Brief: Every line containing "potential" should be copied out. Go through the entries and find them.

Records excerpted from a collection:
------------------------------------------------------------------------
Simulation summary

| Crystal | Symmetry | Case | experiment | Method | Remark | Result |
|---|---|---|---|---|---|---|
| AlGaN2 | P3m1, no. 156 | Va_{Ga}^{×} defect, cell size N_atoms = 36 | - | DFT (PBEsol) | - | mean outward shift of the defect site's first shell of neighbours 0.157 Å; largest shift of a host atom 0.175 Å |
| NbTaPN | P1, no. 1 | - | - | RPBE | doubtful: it includes the strain energy of another functional's geometry | energy of mixing from TaNbP2 and TaNbN2 in the Imm2 structure 321.2 meV/atom |
| CdCaF4 | Pmmn, no. 59 | (100) slab, film thickness 3.9 Å | - | PET-MAD-S 1.6 (machine-learned potential) | - | surface energy 0.6 J/m² |
| Be2Zn3S4Se | R3m | neutral S vacancy (site 4 of 4), 40-atom cell, from the pure elements | - | TPSS | doubtful: it includes the strain energy of another functional's geometry | defect formation energy 3.4 eV |
| W2Se3S | Cm, no. 8 | - | - | SevenNet-0+D3(BJ) (machine-learned potential) | - | volume 20 Å³ per atom |
| baddeleyite TiO2 | - | (001) slab, film thickness 10.0 Å | TiO2 (P42/mnm): ionisation energy 7.36 eV (single crystal, (001) face, photoelectron spectroscopy) | WC | - | ionization potential 7.6 eV |
| In4TeSe2S | Pm | - | - | PBE0@PBE | - | calculated band gap 1.6 eV |
| PtCoGeSi | Pmc21, no. 26 | - | - | DFT (PBEsol) | - | volume 14 Å³ per atom |
| SnSi7C8 | Pm, no. 6 | Va_{Si}^{×} defect (site 4 of 7), cell size N_atoms = 32 | - | PBE+D3 | doubtful: the moment doesn't fit the electron count, so bands are partly filled on this k-mesh | net spin moment of the cell 0.992 μB; largest spin moment on one atom 0.728 μB |
| Ti3NbO8 | Cmmm, no. 65 | - | - | r2SCAN meta-GGA | doubtful: the average over energy may be far from the value at the Fermi level itself, and can even change the other way | density of states within about 0.4 eV of the Fermi level 0.501 states/eV per atom |
| NiAs-type CrSb | - | (10-10) slab, film thickness 3.4 Å | - | PET-OMat-S (machine-learned potential) | - | surface energy 0.9 J/m² |
| Al5PAs3Sb | Imm2, no. 44 | (010) slab, film thickness 8.2 Å | - | DFT (PBE) | - | mean distance to the nearest neighbour 2.454 Å; distance between the film's outermost nuclei 6.878 Å; shortest distance between two atoms 2.354 Å |
| K2SeS2 | Cmc21, no. 36 | - | - | r²SCAN+D3(BJ) | - | volume 27 Å³ per atom |
| NiCoSi2 | P21, no. 4 | - | - | DFT (PBE) | - | volume 11 Å³ per atom |
| AlNaK2F6 | Fm-3m, no. 225 | (110) slab, film thickness 11.5 Å | - | r2SCAN meta-GGA | - | surface energy 0.6 J/m² |
| Ti3ZrO8 | Cmmm, no. 65 | Va_{Zr}^{×} defect, 48-site supercell, all Δμ = 0 relative to the elemental phases | - | PET-OMat-S (machine-learned potential) | - | defect formation energy 15.1 eV |
| Sn3TiS7Se | - | Se_{S}^{×} defect (site 3 of 5) in a sheet, cell size N_atoms = 36 | - | DFT (PBEsol) | - | electron affinity 6.0 eV |
| ZnMgCs2F6 | Fm-3m, no. 225 | - | - | DFT (PBEsol) | - | energy of formation -2.9 eV per atom |
| Ge2SiC | R3m, no. 160 | (11-20) slab, film thickness 7.1 Å | - | DFT (PBEsol) | - | density of states within about 0.2 eV of the Fermi level 0.233 states/eV per atom |
| GaInCu2Se4 | I-4, no. 82 | Hg_{Ga} defect, substitution level 1/4 | - | DFT (PBEsol) | - | lattice constant a 5.660 Å; lattice constant c 11.47 Å; mean distance from the doped site to its 4 nearest neighbours 2.624 Å; change in volume per atom 1.210 % |
| Al | Fm-3m, no. 225 | (111) slab, film thickness 7.0 Å | Al (Fm-3m): mean surface energy 1.14 J/m² (at 23-32% of melting temperature, possibly oxidized surface, void annealing) | DFT (PBEsol) | - | surface energy 0.9 J/m² |
| CrB-type NiB | - | (001) slab, film thickness 6.0 Å | - | DFT (PBE) | - | density of states within about 0.2 eV of the Fermi level 0.345 states/eV per atom |
| α-Al2O3 | - | - | formation enthalpy -1675.7 kJ/mol (rhombohedral, 298 K) | DFT-LDA | - | energy of formation -3.5 eV per atom |
| Zn4HgTe5 | Cm, no. 8 | Hg_{Zn}^{×} defect (site 1 of 4), 30-site supercell, all Δμ = 0 relative to the elemental phases | - | MACE-MPA-0 (machine-learned potential) | - | defect formation energy 0.7 eV |
| LiF | Fm-3m, no. 225 | Va_{Li}^{×} defect, cell size N_atoms = 32 | undoped LiF (Fm-3m): band gap 14.0 eV | DFT (PBE) | - | calculated widest gap near the Fermi level 8.915 eV; calculated gap between filled and empty levels 0.000 eV |
| CsRbMg2Cl6 | P-6m2 | - | - | PET-OMAD-S (machine-learned potential) | - | volume 27 Å³ per atom |
| InScN2 | - | (010)-oriented film, thickness ~9 Å, Al replacing the outermost Sc atoms | - | DFT (PBEsol) | - | mean distance to the nearest neighbour 2.163 Å; height between the outermost atoms 6.847 Å; distance from a replaced site to the nearest atom of the rest of the film 1.993 Å |
| Ba2Te3 | I41md, no. 109 | (110) slab, film thickness 9.4 Å | - | PET-OMAD-S (machine-learned potential) | - | surface energy 0.3 J/m² |
| B1 SiC | - | N_{C} defect, substitution level 1/27 | - | DFT (PBE) | doubtful | density of states within about 0.4 eV of the Fermi level 0.091 states/eV per atom |
| Ge4SSe3 | Pm, no. 6 | Va_{Ge}^{×} defect (site 4 of 4), 32-site supercell, all Δμ = 0 relative to the elemental phases | - | r²SCAN+rVV10 | doubtful: it includes the strain energy of another functional's geometry | defect formation energy 1.7 eV |
| SrFCl | P63/mmc | (11-20) surface, 6.2 Å film | - | DFT (PBEsol) | - | surface energy 0.6 J/m² |
| YSc5N6 | P-3m1 | - | - | r2SCAN meta-GGA | - | lattice constant a 3.236 Å; lattice constant c 15.86 Å |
------------------------------------------------------------------------
Answer space:
| CdCaF4 | Pmmn, no. 59 | (100) slab, film thickness 3.9 Å | - | PET-MAD-S 1.6 (machine-learned potential) | - | surface energy 0.6 J/m² |
| W2Se3S | Cm, no. 8 | - | - | SevenNet-0+D3(BJ) (machine-learned potential) | - | volume 20 Å³ per atom |
| baddeleyite TiO2 | - | (001) slab, film thickness 10.0 Å | TiO2 (P42/mnm): ionisation energy 7.36 eV (single crystal, (001) face, photoelectron spectroscopy) | WC | - | ionization potential 7.6 eV |
| NiAs-type CrSb | - | (10-10) slab, film thickness 3.4 Å | - | PET-OMat-S (machine-learned potential) | - | surface energy 0.9 J/m² |
| Ti3ZrO8 | Cmmm, no. 65 | Va_{Zr}^{×} defect, 48-site supercell, all Δμ = 0 relative to the elemental phases | - | PET-OMat-S (machine-learned potential) | - | defect formation energy 15.1 eV |
| Zn4HgTe5 | Cm, no. 8 | Hg_{Zn}^{×} defect (site 1 of 4), 30-site supercell, all Δμ = 0 relative to the elemental phases | - | MACE-MPA-0 (machine-learned potential) | - | defect formation energy 0.7 eV |
| CsRbMg2Cl6 | P-6m2 | - | - | PET-OMAD-S (machine-learned potential) | - | volume 27 Å³ per atom |
| Ba2Te3 | I41md, no. 109 | (110) slab, film thickness 9.4 Å | - | PET-OMAD-S (machine-learned potential) | - | surface energy 0.3 J/m² |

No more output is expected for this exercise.